The lines to copy from the data below are those that hold the string "formation".

**DATA:**
#####

Computed values

r²SCAN+rVV10 predicts that P6/mmm YB2(11-20)/I4/mmm TiAl3(001) has a work of separation of 3.02 J/m^2, a minimum atom–atom distance between film and substrate of 2.26 Å and a contact potential difference (CPD) of -1.22 eV. r²SCAN+rVV10 predicts that Cmcm BaPdS2(010)/Cm ScAl3N4(010) [wurtzite (11-20)] has a work of separation of 0.78 J/m^2, a minimum atom–atom distance between film and substrate of 2.55 Å and a dipole-induced potential shift at the interface of -0.99 eV. r²SCAN+rVV10 gives P63/mmc Re(10-10)/I4/m Nb5Se4(110) a work of separation of 2.47 J/m^2, a minimum atom–atom distance between film and substrate of 2.53 Å and a contact potential difference (CPD) of 1.02 eV. r²SCAN+rVV10 predicts that Sb(0001) on Pd2Si(0001) (Fe2P structure) has a work of separation of 1.21 J/m^2, a work of adhesion (limited to the metal's work of cohesion) of 0.60 J/m^2, a Young contact angle θ_Y of 0 degrees and an equilibrium interface separation d_eq of 2.21 Å. r²SCAN+rVV10 predicts that Fe(110) on TaN-terminated TaN(10−11) (tungsten carbide structure) has a work of separation of 4.08 J/m^2, a work of adhesion (limited to the metal's work of cohesion) of 4.08 J/m^2, a Young contact angle θ_Y of 64 degrees and an equilibrium interface separation d_eq of 1.96 Å. r²SCAN+rVV10 predicts that Cmcm BaPd(010)/Fm-3m Pd(111) has a work of separation of 2.13 J/m^2, a minimum atom–atom distance between film and substrate of 2.66 Å and a contact potential difference (CPD) of -3.20 eV. r²SCAN+rVV10 predicts that P63/mmc Hf(10-10)/Fd-3m Lu2Ti2O7(100) (remark: this method failed a lab check: work of separation) has a work of separation of 2.52 J/m^2. r²SCAN+rVV10 predicts that Fd-3m Ca2Ta2O7(110)/Pm-3m BaSnO3(110) has a work of separation of 1.12 J/m^2, a minimum atom–atom distance between film and substrate of 1.99 Å and a dipole-induced potential shift at the interface of 0.02 eV.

Simulation summary

MnInCl3 (space group C2/m) was studied in r²SCAN+U+rVV10, where its CB effective mass m_n* within the layers equals 0.68 m₀, its conduction-band density-of-states effective mass equals 3.6 m₀, its N_c at room temperature equals 1.7e+20 per cm³, its separation between the lowest conduction band and the next one of the same spin equals 0.00 eV, its hole effective mass equals 4.5 m₀ and its hole effective mass parallel to the layers equals 3.5 m₀.
Within r2SCAN, Ti2Co3Pt3 (space group Pmmm) is found to have an elastic constant C11 of 351 GPa, an elastic constant C12 of 163 GPa, an elastic constant C13 of 144 GPa, an elastic constant C22 of 332 GPa, an elastic constant C23 of 177 GPa and an elastic constant C33 of 289 GPa.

gas-phase reaction Sn(nPr)Cl3 → SnHCl3 + propene by ωB97M-V//PBE0-D3(BJ) (remark: not checked against measurements) => ΔH‡_298K for a single step 287.2 kJ/mol, one-step Gibbs energy of the transition state relative to the reactants at 298 K and 1 bar 290 kJ/mol, one-step Gibbs energy of the transition state relative to the reactants at 500 K and 1 bar 291 kJ/mol, one-step Gibbs energy of the transition state relative to the reactants at 700 K and 1 bar 290 kJ/mol
the gas-phase reaction SiH3N(C(CH3)(NCH3))(CH3) → SiHN(C(CH3)(NCH3))(CH3) + H2 by rev-vdW-DF2//PBE0-D3(BJ) (remark: the same calculation in ωB97M-V missed its lab check on main-group barriers) => activation enthalpy ΔH‡ at 298 K, one step 200.1 kJ/mol
gas-phase reaction Al(CH3CH(CH2)CH3)2(hfac) → Al(CH3CH(CH2)CH3)(hfac)(CH3) + CH3CHCH2, hfac: hexafluoroacetylacetonate by r2SCAN+rVV10//PBE0-D3(BJ) (remark: the same calculation in ωB97M-V missed its lab check on main-group barriers) => activation enthalpy ΔH‡ at 298 K, one step 203.5 kJ/mol
gas-phase reaction AlH2(EtCp) → AlH2(CH3) + cyclo[C(CH2)CHCHCHCH] by ωB97M-V//PBE0-D3(BJ) (remark: this method missed its lab check on main-group barriers; a bond opens before this saddle, over an unknown barrier) => activation enthalpy ΔH‡ at 298 K, one step 213.7 kJ/mol
gas-phase reaction SiH3OCH(CH2N(CH3)2)(CH3) → CH3N(CH3)CH2C(CH3)O + SiH4 by r2SCAN+rVV10//PBE0-D3(BJ) (remark: the same calculation in ωB97M-V missed its lab check on main-group barriers) => activation enthalpy ΔH‡ at 298 K, one step 235.1 kJ/mol
gas-phase reaction SnH3(OtBu) → SnH2 + tBuOH by ωB97M-V//PBE0-D3(BJ) (remark: not checked against measurements) => ΔH‡_298K for a single step 198.5 kJ/mol, one-step Gibbs energy of the transition state relative to the reactants at 298 K and 1 bar 199 kJ/mol, one-step Gibbs energy of the transition state relative to the reactants at 500 K and 1 bar 199 kJ/mol, one-step Gibbs energy of the transition state relative to the reactants at 700 K and 1 bar 199 kJ/mol
gas-phase reaction TaH(OMe)4 → Ta(OMe)3 + MeOH by PBE0-D3(BJ) (remark: not checked against measurements; the saddle lies below the separated products) => ΔH‡_298K for a single step 229.5 kJ/mol, one-step entropy change on activation at 298 K and 1 bar 8 J/(mol K)
gas-phase protolysis Ir(acac)3 + HCl → Ir(acac)2Cl + Hacac, Hacac: acetylacetone (enol), acac: acetylacetonate by r2SCAN-D4//ωB97X-D3(BJ) (remark: the same calculation in ωB97M-V missed its lab check on activation energies; the saddle lies below the separated products) => activation enthalpy ΔH‡ at 298 K for the singlet pathway from isolated reactants 104.4 kJ/mol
Computed values

1. orthorhombic CrK2Se2 (Immm, orthorhombic): DFT-HSE06 theoretical band gap 2.61 eV
2. Zr4Mn5Ni3 (Amm2): DFT-r2SCAN theoretical band gap 0.00 eV
3. cubic GaBa2SbO6 (Fm-3m, cubic): an optimally tuned hybrid with spin-orbit coupling theoretical band gap 2.70 eV
4. orthorhombic PdK2Se2 (Immm, orthorhombic): DD-r2SCANH with spin-orbit coupling theoretical band gap 2.02 eV
5. θ-Al2O3: DFT-HSE06 theoretical band gap 6.57 eV [lab value: band gap 7.4 eV (θ)]
6. HgXe (Pm-3m): DFT-HSE06 theoretical band gap 3.87 eV
7. monoclinic Fe4Cu2Rb4O9 (C2, monoclinic): DFT-r2SCAN theoretical band gap 2.23 eV
8. rhombohedral NaSbTeSe (R3m, rhombohedral): HSE06+D3 theoretical band gap 1.37 eV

DD-r2SCANH with spin-orbit coupling predicts that BaZnO2 (space group P3121) has an excess of the least direct gap over the band gap by DD-r2SCANH of 0.02 eV. r²SCAN gives Ti6BP2 (space group P-62m) a spin polarisation of the current, negative for the minority spin of 0.0 %.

DFT results

formula & theory & remark & thermochemical reaction threshold ΔE(0 K) [eV] \\
\hline
gas-phase electron-impact dissociative ionization PHF + e⁻ → F⁺ + PH + 2e⁻ & PBE0-D3(BJ)//ωB97X-D3(BJ) & not checked against measurements & 22.04 \\
the gas-phase dissociative ionization e⁻ + Co(CO)(NO)(PF3) → Co(CO)(NO) + PF3⁺ + 2 e⁻ & ωB97M-V//ωB97X-D3(BJ) & not checked against measurements; spin-contaminated & 12.54 \\
gas-phase ion-pair formation e⁻ + Te(SiMe3)F → Te(SiMe3)⁺ + F⁻ + e⁻ & ωB97M-V//ωB97X-D3(BJ) & not checked against measurements & 7.99 \\
the gas-phase dissociative ionization e⁻ + SiMeI → SiMe⁺ + I + 2 e⁻ & r2SCAN-D4//ωB97X-D3(BJ) & not checked against measurements & 10.25 \\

Simulation summary

Hf2Ti2Mn3Ir (Pmmm) | DFT-PBEsol | density of states N(E) averaged over approximately E_F ± 0.2 eV: 0.799 states/eV per atom | electron spin polarization in an energy window around E_F: -39.19 % | maximum site-projected spin moment: 0.567 μB
MoCr4Hf2Ta (No. 47), constrained to the TaNb2Cr4Mo lattice | DFT-r2SCAN | density of states N(E) averaged over approximately E_F ± 0.2 eV: 1.076 states/eV per atom | G_H: 41.34 GPa | Young's modulus E in the Hill approximation: 116.8 GPa | Poisson's ratio from the Hill-averaged bulk and shear moduli: 0.413 | polycrystalline P-wave velocity: 4.795 km s⁻¹ | polycrystalline transverse sound velocity: 1.847 km s⁻¹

Computed values

Task: estimate the r²SCAN result for Ag3Pb2Ge3P6 in I-43m.
Answer: ΔHf -0.05 eV/atom

Task: estimate the r²SCAN result for cobalt germanide (Co3Ge) in Cmcm.
Answer: calculated density 9.17 g cm⁻³, energy above the convex hull of competing phases 60 meV per atom, cohesive energy 4.51 eV/atom and Fermi-level density of states 0.55 per eV per atom

Task: estimate the r2SCAN+rVV10 result for K6YZr4Se10 in R3m (remark: the magnetic order is undecided).
Answer: magnetization M 0.04 μB/atom

Q: What does r²SCAN give for La3Al2B3O12 in Ia-3d?
A: The magnetization M is 0.00 μB/atom.

Task: estimate the PBEsol result for RuRh2 intermetallic in P-3m1.
Answer: bulk modulus B 310 GPa

Q: What does r²SCAN give for Hf2AsTe in P6_3/mmc?
A: The ΔHf is -0.92 eV/atom.

Q: What does r²SCAN give for Ba4Tb8Rh14Ir9 intermetallic in P2/m?
A: The bulk modulus B is 129 GPa.

Q: What does r2SCAN+rVV10, against HSE06's band edges give for H at an interstitial site in Be2SnSiAs4 in Pc?
A: The energy separation between the deepest defect level and the nearest band edge is 0.40 eV, the donor ionization energy is 0.61 eV, the acceptor ionization energy is 0.40 eV and the formation energy of H_i⁺ at the VBM is 1.54 eV.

First-principles data

| formula | symmetry | theory | result | lab value |
|---|---|---|---|---|
| Ca₃Mg₃CuTl₂ | P6̄2m | r2SCAN | density 4.77 g/cm³; decomposition energy (negative if stable) 23 meV per atom; E_coh per atom 2.45 eV per atom; total density of states (TDOS) at E_F 0.75 per eV per atom | - |
| Ca₃Pt₂AuAs₃ | P6̄m2 | r2SCAN+rVV10 | density 8.04 g/cm³; decomposition energy (negative if stable) 19 meV per atom; E_coh per atom 4.61 eV per atom; total density of states (TDOS) at E_F 0.45 per eV per atom | - |
| Zr3B2N2 | R-3m | r2SCAN | density 6.77 g/cm³; decomposition energy (negative if stable) 14 meV per atom; E_coh per atom 7.12 eV per atom; total density of states (TDOS) at E_F 0.19 per eV per atom | - |
| Pa₂Pd₂Bi | P4/mbm | r2SCAN+rVV10 | density 13.06 g/cm³; decomposition energy (negative if stable) 78 meV per atom; E_coh per atom 5.49 eV per atom; total density of states (TDOS) at E_F 1.00 per eV per atom | - |
| LiAlI₄ | I4̄ | r2SCAN+rVV10 | density 3.91 g/cm³; decomposition energy (negative if stable) 6 meV per atom; E_coh per atom 2.84 eV per atom | - |
| Li₂PbSe₂ | P3̄m1 | r2SCAN+rVV10 | density 5.58 g/cm³; decomposition energy (negative if stable) 28 meV per atom; E_coh per atom 3.44 eV per atom | - |
| BaPd2As2 | C2/m | r2SCAN+rVV10 | density 7.90 g/cm³; decomposition energy (negative if stable) 25 meV per atom; E_coh per atom 4.29 eV per atom; total density of states (TDOS) at E_F 0.45 per eV per atom | - |
| MgGaO(BO₃) | Pnma | r2SCAN | density 4.27 g/cm³; decomposition energy (negative if stable) -3 meV per atom; E_coh per atom 5.74 eV per atom | - |
| LiH2PO4 | Fdd2 | PBEsol | density 2.38 g/cm³ | LiH2PO4 (Pna21): density = 2.03 g/cm³ |
| Mg₆PdGa₂ | P6̄2m | PBEsol | density 3.82 g/cm³; total density of states (TDOS) at E_F 0.39 per eV per atom | - |
| LiY2AgS4 | C2/m | r2SCAN | density 4.17 g/cm³; decomposition energy (negative if stable) 17 meV per atom | - |
| ScTaS₄ | P2/c | r2SCAN+rVV10 | density 4.68 g/cm³; E_coh per atom 5.59 eV per atom | - |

Computed values

Experimentally, PbTiO3 (P4mm) has a Debye temperature of 337 K (polycrystal, calorimetric, specific heat). According to r2SCAN+rVV10, PbTiO3 [R-3] has a max. phonon frequency of 724 1/cm, a maximum ωLO(Γ) of 724 1/cm, a mean phonon frequency of 325 1/cm, a Debye temperature from the mean phonon frequency of 623 K, a width of the widest forbidden frequency range between phonon bands of 0 1/cm and a ZPE of 60.4 meV atom⁻¹.

According to r2SCAN+rVV10, Ba5P9 [Fdd2] has a first moment of the normalized barium partial phonon density of states of 81 1/cm and a first moment of the normalized phosphorus partial phonon density of states of 237 1/cm.

According to r2SCAN+rVV10, SrCaMgAsP [Cmc21] (at 300 K) has a lattice thermal conductivity κL in the a direction of 3.7 W/m-K, a κL along b of 2.4 W/m-K and a c-axis phonon thermal conductivity kph of 2.8 W/m-K.

At the r2SCAN+rVV10 level, rhombohedral bismuth selenide [R-3m] shows an average second-order on-site IFC of Bi atoms of 87 N/m and an average second-order on-site IFC of Se atoms of 75 N/m.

#####

**EXERCISE ANSWER:**
gas-phase ion-pair formation e⁻ + Te(SiMe3)F → Te(SiMe3)⁺ + F⁻ + e⁻ & ωB97M-V//ωB97X-D3(BJ) & not checked against measurements & 7.99 \\
A: The energy separation between the deepest defect level and the nearest band edge is 0.40 eV, the donor ionization energy is 0.61 eV, the acceptor ionization energy is 0.40 eV and the formation energy of H_i⁺ at the VBM is 1.54 eV.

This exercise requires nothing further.